Tuesday, May 31st 2005

"This young actor, who is here doing his first big-screen stint, is a mass of histrionic gingerbread. He scuffs his feet, he whirls, he pouts, he sputters, he leans against walls, he rolls his eyes, he swallows his words, he ambles slack-kneed . . . " Suffice it to say that The New York Times had not yet jumped onto the James Dean bandwagon when Bosley Crowther filed his review of East of Eden in 1955, just six months before the 24-year-old's death in a car crash (50 years ago this September). The gingerbread man: quick and spry as in the children's tale, impish, prone to crumble, good enough to eat.
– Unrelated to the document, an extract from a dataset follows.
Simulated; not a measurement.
{"formula": "ScMg2Sb", "space_group": "P4/mmm", "property": "Bader charges", "method": {"name": "r²SCAN, with Bader's analysis of the density", "program": "our DFT code", "known_error": "In our tests on over 100 crystals, our DFT code's and VASP's mean charges of an element differed by 0.01 e in the median, and by about 0.3 e at most, in perchlorates, where our DFT code's match a calculation with all the electrons."}, "notes": ["Sites are numbered by element in the order of the structure's list, and are given only where an element's atoms differ by 0.05 e or more.", "A range is over the atoms of one site, which the magnetic order or its distortion makes unlike.", "A Bader charge is not an oxidation state: in a salt it's usually smaller, and in an alloy it also counts how the atoms share the space.", "Our own script averages the atoms' charges, and gives any maximum of the density on a bond between two like atoms of a non-metal or metalloid to those atoms.", "Electrons between the atoms, as in an electride, count as an atom's unless the density has a maximum there.", "The values leave out spin–orbit coupling."], "caution": "The crystal's structure or ground state is in some doubt; see the notes after the results.", "structure": {"cell": {"a": 4.371, "c": 4.538}, "sites": [["Sc", "1a", 0, 0, 0], ["Mg", "2e", 0, 0.5, 0.5], ["Sb", "1c", 0.5, 0.5, 0]], "relaxed_in": "r²SCAN", "starting_structure": "a calculated one from the Alexandria database"}, "values": {"mean_charges_e": {"Sc": 1.1, "Mg": 0.79, "Sb": -2.67}, "charges_of_unlike_sites_e": {"Mg": {"from": 0.74, "to": 0.83}}, "mean_basin_volumes_Å3": {"Sc": 15.3, "Mg": 13.0, "Sb": 45.4}}, "ground_state": {"method": "r²SCAN", "program": "our DFT code", "energy_above_hull_meV_per_atom": 148, "magnetic_order": "antiferromagnetic", "kind_of_order_is_decided_in_this_method": false}, "notes_on_the_results": {"notes": ["The remaining notes are on the crystal's structure and ground state.", "The magnetic order is undecided, since the lowest states are too close to rank with confidence. Only some starts reach its moments, and DFT often gives such a metal moments that the real one lacks, so this one's may not be real."]}, "run_times": {"this_property": ["Our DFT code, r²SCAN single point with Bader charges (8 atoms, 1,458 k-points, spin-polarised): 34 s on 16 vCPUs (AMD EPYC)."]}}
and those with Pr, Nd or a noble gas.", "properties": {"valence offset": {"bar": "missed, with a mean error in a change of 0.92 eV, against a bar of 0.35 and 1.76 for predicting no change", "least_change_taken_as_resolved": "0.95 eV"}, "conduction offset": {"bar": "missed, with a mean error in a change of 0.70 eV, against a bar of 0.35 and 1.42 for predicting no change", "least_change_taken_as_resolved": "0.95 eV"}}}, "known_limit": "Our DFT code often warns that a k-mesh, which is shifted off Γ, lacks the crystal's symmetry. For 107 bulk crystals with that warning, the HSE06 gaps were within 0.1 eV of VASP's. Its effect on the slabs is untested.", "warnings": ["HSE06 can miss a magnet's gap by over 1 eV. It makes those of iron(III)'s and chromium(III)'s oxides too wide, and those of manganese(II)'s compounds too narrow.", "Nothing tests how far the two crystals would react in time, or whether this interface could be grown. Other faces, endings or oxygen contents can give very different values."], "caution": "Some of these results are doubtful; see the notes after them.", "substrate": {"formula": "MgAl2Se4", "space_group": "R-3m", "lattice_lengths_A": [3.874, 3.874, 38.571], "face": "(0001)", "cells_in_the_ending": 1, "outer_planes_before_relaxing": "Se, Al at 1.1 Å", "on_the_relaxed_bare_face": "each element's outermost atom lies at a depth of 0.0 Å for Se, 1.1 Å for Al and 4.8 Å for Mg", "hse06_gap_eV": 1.96, "r2scan_rvv10_gap_without_spin_orbit_coupling_eV": 1.75, "spin_orbit_coupling_included": true, "bare_ionisation_energy_eV": 5.38, "bare_electron_affinity_eV": 3.42}, "film": {"formula": "NiF2", "space_group": "P4_2/mnm", "lattice_lengths_A": [4.618, 4.618, 3.058], "face": "(110)", "cells_in_the_ending": 1, "outer_planes_before_relaxing": "F, Ni₂F₂ at 1.3 Å, F at 2.6 Å", "on_the_relaxed_bare_face": "each element's outermost atom lies at a depth of 0.0 Å for F and 1.2 Å for Ni", "space_group_note": "The group is that without the spins. The cell was relaxed in a magnetic order of lower symmetry.", "note": "The lattice lengths are the unstrained crystal's, and the bare levels the strained film's.", "hse06_gap_eV": 5.99, "r2scan_rvv10_gap_without_spin_orbit_coupling_eV": 3.04, "spin_orbit_coupling_included": false, "bare_ionisation_energy_eV": 9.47, "bare_electron_affinity_eV": 3.49}, "fit": "4 cells of NiF₂(110) on 6 of MgAl₂Se₄(0001), with [1-10] along [10-10], in 78.0 Å² and 228 atoms; the film is strained by +2.7% and −5.0% in the plane and +1.5% along its normal", "values": {"valence_offset_eV": -3.58, "conduction_offset_eV": 0.45, "work_of_separation_J_per_m2": 0.27, "shortest_distance_across_A": 3.0, "interface_dipole_eV": 0.51, "alignment": "straddling (type I), with the lower conduction edge in MgAl₂Se₄ and the higher valence edge in MgAl₂Se₄"}, "standard_errors": {}, "definitions": {"valence_offset_eV": "The film's valence edge less the substrate's.", "conduction_offset_eV": "The film's conduction edge less the substrate's.", "work_of_separation_J_per_m2": "The energy to part the interface into two relaxed slabs, with the film still strained.", "shortest_distance_across_A": "The shortest distance between an atom of the substrate and one of the film.", "interface_dipole_eV": "How far joining raises the film's levels against the substrate's, from where a common vacuum level puts them."}, "search": ["the learned potential PET-MAD, with D3's dispersion, relaxed 32 placings, and has a work of separation of 0.29 J/m² for this one", "MgAl₂Se₄ ends, before relaxing and in one cell of its face, in Se, Al at 1.1 Å", "NiF₂ ends, before relaxing and in one cell of its face, in F, Ni₂F₂ at 1.3 Å, F at 2.6 Å", "the potential has no spin, and was given Mg in place of Ni"], "other_endings": [], "bonding": "shortest distance across 3.00 Å (F–Se, the film's atom first); contacts within 1.17 times their covalent radii and 0.7 Å of both atoms' shortest: none", "magnetism": ["bulk NiF₂ is antiferromagnetic, with 1.7 µB on Ni, which came lowest from 7 collinear starts in VASP's r²SCAN before it was relaxed, by 14 meV for each magnetic atom; longer and non-collinear orders weren't tried, and the real crystal's may differ", "in our DFT code's spheres, which differ from VASP's, its magnetic atoms nearest the interface have 1.6 to 1.7 µB on Ni, against 1.7 µB on Ni at the bare face; inside the slab they have 1.7 µB on Ni", "NiF₂'s cells are counted as magnetic ones, and its slab's moments needn't cancel", "with spins started as in the bulk, the joined cell has −0.1 µB, and its parts 0.0"], "moments_of_the_structures_atoms_bohr_magnetons": [0.0, -0.0, -0.0, 0.0, 0.0, -0.0, 0.0, 0.0, 0.0, 0.0, 0.0, 0.0, 0.0, 0.0, 0.0, 0.0, -0.0, 0.0, 0.0, -0.0, 0.0, 0.0, 0.0, 0.0, 0.0, 0.0, -0.0, 0.0, 0.0, -0.0, 0.0, -0.0, 0.0, -0.0, -0.0, 0.0, 0.0, 0.0, 0.0, 0.0, 0.0, 0.0, 0.0, -0.0, -0.0, 0.0, 0.0, 0.0, 0.0, 0.0, 0.0, 0.0, 0.0, 0.0, -0.0, 0.0, -0.0, -0.0, -0.0, 0.0, 0.0, 0.0, 0.0, 0.0, 0.0, 0.0, 0.0, 0.0, 0.0, 0.0, -0.0, -0.0, 0.0, -0.0, 0.0, -0.0, 0.0, 0.0, 0.0, 0.0, 0.0, 0.0, -0.0, 0.0, -0.1, 1.66, -1.66, 0.05, 0.05, -0.02, -0.02, 1.69, -1.68, 0.04, 0.04, -0.04, -0.04, 1.69, -1.69, 0.04, 0.04, -0.04, -0.04, 1.69, -1.69, 0.04, 0.04, -0.04, -0.04, 1.69, -1.69, 0.04, 0.04, -0.02, -0.02, 1.65, -1.68, 0.04, 0.04, -0.09, -0.1, 1.66, -1.66, 0.05, 0.05, -0.02, -0.02, 1.69, -1.68, 0.04, 0.04, -0.04, -0.04, 1.69, -1.69, 0.04, 0.04, -0.04, -0.04, 1.69, -1.69, 0.04, 0.04, -0.04, -0.04, 1.69, -1.69, 0.04, 0.04, -0.02, -0.02, 1.65, -1.68, 0.04, 0.04, -0.09, -0.1, 1.66, -1.66, 0.05, 0.05, -0.02, -0.02, 1.69, -1.68, 0.04, 0.04, -0.04, -0.04, 1.69, -1.69, 0.04, 0.04, -0.04, -0.04, 1.69, -1.69, 0.04, 0.04, -0.04, -0.04, 1.69, -1.69, 0.04, 0.04, -0.02, -0.02, 1.65, -1.68, 0.04, 0.04, -0.1, -0.1, 1.66, -1.66, 0.05, 0.05, -0.02, -0.02, 1.69, -1.68, 0.04, 0.04, -0.04, -0.04, 1.69, -1.69, 0.04, 0.04, -0.04, -0.04, 1.69, -1.69, 0.04, 0.04, -0.04, -0.04, 1.69, -1.69, 0.04, 0.04, -0.02, -0.02, 1.65, -1.68, 0.04, 0.04, -0.1], "structure": {"cell_A": [[0.0, 6.71, 0.0], [-11.622, 0.0, 0.0], [0.0, 0.0, 57.6]], "symbols": "Se Al Se Mg Se Al Se Se Al Se Mg Se Al Se Se Al Se Mg Se Al Se Se Al Se Mg Se Al Se Se Al Se Mg Se Al Se Se Al Se Mg Se Al Se Se Al Se Mg Se Al Se Se Al Se Mg Se Al Se Se Al Se Mg Se Al Se Se Al Se Mg Se Al Se Se Al Se Mg Se Al Se Se Al Se Mg Se Al Se F Ni Ni F F F F Ni Ni F F F F Ni Ni F F F F Ni Ni F F F F Ni Ni F F F F Ni Ni F F F F Ni Ni F F F F Ni Ni F F F F Ni Ni F F F F Ni Ni F F F F Ni Ni F F F F Ni Ni F F F F Ni Ni F F F F Ni Ni F F F F Ni Ni F F F F Ni Ni F F F F Ni Ni F F F F Ni Ni F F F F Ni Ni F F F F Ni Ni F F F F Ni Ni F F F F Ni Ni F F F F Ni Ni F F F F Ni Ni F F F", "substrate_atoms": 84, "positions_from_the_learned_potential_A": [[-5.81, 1.1, 6.82], [-7.75, 2.22, 7.88], [-7.75, 2.24, 10.17], [-5.81, 1.12, 11.6], [-5.81, 3.36, 13.03], [-7.75, 0.0, 15.32], [-5.81, 1.12, 16.37], [-5.81, 3.36, 19.69], [-5.81, 1.12, 20.74], [-5.81, 1.12, 23.03], [-7.75, 0.0, 24.46], [-7.75, 2.23, 25.91], [-7.75, 2.22, 28.21], [-7.74, 6.67, 29.19], [-7.74, 4.46, 6.82], [-9.68, 5.58, 7.88], [-9.68, 5.59, 10.17], [-7.75, 4.47, 11.6], [-7.75, 6.71, 13.03], [-9.69, 3.36, 15.32], [-7.75, 4.47, 16.37], [-7.75, 6.71, 19.69], [-7.75, 4.47, 20.74], [-7.75, 4.47, 23.03], [-9.69, 3.36, 24.46], [-9.68, 5.59, 25.86], [-9.68, 5.57, 28.14], [-9.69, 3.36, 29.23], [-1.93, 1.1, 6.82], [-3.87, 2.22, 7.88], [-3.87, 2.24, 10.17], [-1.94, 1.12, 11.6], [-1.94, 3.36, 13.03], [-3.87, 0.0, 15.32], [-1.94, 1.12, 16.37], [-1.94, 3.36, 19.69], [-1.94, 1.12, 20.74], [-1.94, 1.12, 23.03], [-3.87, 0.0, 24.46], [-3.87, 2.23, 25.91], [-3.87, 2.22, 28.21], [-3.88, 6.67, 29.21], [-3.87, 4.46, 6.82], [-5.81, 5.58, 7.88], [-5.81, 5.59, 10.17], [-3.87, 4.47, 11.6], [-3.87, 6.71, 13.03], [-5.81, 3.36, 15.32], [-3.87, 4.47, 16.37], [-3.87, 6.71, 19.69], [-3.87, 4.47, 20.74], [-3.87, 4.47, 23.03], [-5.81, 3.36, 24.46], [-5.81, 5.59, 25.85], [-5.8, 5.58, 28.14], [-5.81, 3.38, 29.22], [-9.68, 1.1, 6.82], [-11.62, 2.22, 7.88], [-11.62, 2.24, 10.17], [-9.69, 1.12, 11.6], [-9.69, 3.36, 13.03], [-0.0, 0.0, 15.32], [-9.69, 1.12, 16.37], [-9.69, 3.36, 19.69], [-9.69, 1.12, 20.74], [-9.69, 1.12, 23.03], [0.0, 0.0, 24.46], [-11.62, 2.23, 25.91], [-11.62, 2.22, 28.21], [-11.62, 6.66, 29.19], [-11.62, 4.46, 6.82], [-1.93, 5.58, 7.88], [-1.94, 5.59, 10.17], [0.0, 4.47, 11.6], [-0.0, 6.71, 13.03], [-1.94, 3.36, 15.32], [-11.62, 4.47, 16.37], [-0.0, 6.71, 19.69], [0.0, 4.47, 20.74], [-11.62, 4.47, 23.03], [-1.94, 3.36, 24.46], [-1.94, 5.59, 25.86], [-1.94, 5.57, 28.14], [-1.94, 3.37, 29.22], [-8.54, 5.0, 50.78], [-8.54, 1.64, 49.35], [-9.99, 4.99, 49.59], [-9.99, 0.37, 49.56], [-9.99, 2.91, 49.56], [-8.54, 4.99, 48.18], [-8.54, 1.64, 47.43], [-8.54, 4.99, 46.19], [-9.99, 1.64, 46.12], [-9.99, 3.65, 46.16], [-9.99, 6.33, 46.16], [-8.54, 1.64, 44.84], [-8.54, 4.99, 44.16], [-8.54, 1.64, 42.85], [-9.99, 4.99, 42.85], [-9.99, 0.3, 42.85], [-9.99, 2.97, 42.85], [-8.54, 4.99, 41.53], [-8.54, 1.64, 40.85], [-8.54, 4.99, 39.53], [-9.99, 1.64, 39.53], [-9.99, 3.66, 39.53], [-9.99, 6.33, 39.53], [-8.54, 1.64, 38.21], [-8.54, 4.99, 37.54], [-8.54, 1.64, 36.21], [-9.99, 4.99, 36.26], [-9.99, 0.3, 36.22], [-9.99, 2.98, 36.21], [-8.54, 5.0, 34.94], [-8.54, 1.63, 34.22], [-8.54, 5.0, 33.02], [-9.99, 1.66, 32.83], [-9.99, 3.73, 32.86], [-9.99, 6.27, 32.77], [-8.54, 1.68, 31.63], [-11.44, 5.0, 50.78], [-11.44, 1.64, 49.35], [-1.27, 4.99, 49.59], [-1.27, 0.37, 49.56], [-1.27, 2.91, 49.56], [-11.44, 4.99, 48.18], [-11.44, 1.64, 47.43], [-11.44, 4.99, 46.19], [-1.27, 1.64, 46.12], [-1.27, 3.65, 46.16], [-1.27, 6.33, 46.16], [-11.44, 1.64, 44.84], [-11.44, 4.99, 44.16], [-11.44, 1.64, 42.85], [-1.27, 4.99, 42.85], [-1.27, 0.3, 42.85], [-1.27, 2.97, 42.85], [-11.44, 4.99, 41.53], [-11.44, 1.64, 40.85], [-11.44, 4.99, 39.53], [-1.27, 1.64, 39.53], [-1.27, 3.66, 39.53], [-1.27, 6.33, 39.53], [-11.44, 1.64, 38.21], [-11.44, 4.99, 37.54], [-11.44, 1.64, 36.21], [-1.27, 5.0, 36.26], [-1.28, 0.3, 36.22], [-1.27, 2.98, 36.21], [-11.44, 5.01, 34.94], [-11.44, 1.61, 34.21], [-11.44, 5.0, 33.02], [-1.27, 1.65, 32.83], [-1.28, 3.73, 32.84], [-1.27, 6.27, 32.79], [-11.45, 1.76, 31.63], [-2.73, 5.0, 50.78], [-2.73, 1.64, 49.35], [-4.18, 4.99, 49.59], [-4.18, 0.37, 49.56], [-4.18, 2.91, 49.56], [-2.73, 4.99, 48.18], [-2.73, 1.64, 47.43], [-2.73, 4.99, 46.19], [-4.18, 1.64, 46.12], [-4.18, 3.65, 46.16], [-4.18, 6.33, 46.16], [-2.73, 1.64, 44.84], [-2.73, 4.99, 44.16], [-2.73, 1.64, 42.85], [-4.18, 4.99, 42.85], [-4.18, 0.3, 42.85], [-4.18, 2.97, 42.85], [-2.73, 4.99, 41.53], [-2.73, 1.64, 40.85], [-2.73, 4.99, 39.53], [-4.18, 1.64, 39.53], [-4.18, 3.66, 39.53], [-4.18, 6.33, 39.53], [-2.73, 1.64, 38.21], [-2.73, 4.99, 37.54], [-2.73, 1.64, 36.21], [-4.18, 5.0, 36.26], [-4.18, 0.3, 36.21], [-4.18, 2.98, 36.22], [-2.72, 5.0, 34.93], [-2.73, 1.64, 34.21], [-2.73, 5.0, 33.02], [-4.18, 1.63, 32.83], [-4.18, 3.72, 32.78], [-4.18, 6.26, 32.84], [-2.73, 1.62, 31.63], [-5.63, 5.0, 50.78], [-5.63, 1.64, 49.35], [-7.09, 4.99, 49.59], [-7.08, 0.37, 49.56], [-7.08, 2.91, 49.56], [-5.63, 4.99,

Dean reeked of sex but only in stills; the erotic heat dissipates as soon as the pose is broken. In moving pictures, Dean could get tangled and tripped up in his own prolix kinesis, intensifying the boyish self-pity already inscribed in Cal Trask (East of Eden), Jim Stark (Rebel Without a Cause), and Jett Rink (Giant) and scrambling any transmission to his co-stars. By the turgid Giant he's even shrugging off communication as we know it, disgorging an often unintelligible gin-and-novocaine mumble. John Cassavetes called the Method "organized introversion," yet this is precisely why Dean is so affecting in Rebel, which nails the group-identified narcissism, self-absorbed dreamy longueurs, and thrashing emotions of adolescence in its propulsive rhythms and in Dean's thrillingly unpredictable reelings as the perpetual new kid in town. (There's virtually no buildup to "You're tearing me apart!"—it explodes only a few minutes in.) Longing for the lost or withholding parent figure stalls Dean's characters in their youth, and his movie career, too, is frozen in its childhood. In East of Eden, Dean's operatic neediness drives sweetheart Julie Harris to maternal impatience: "Are you going to cry for the rest of your life?" she asks. But of course, he didn't.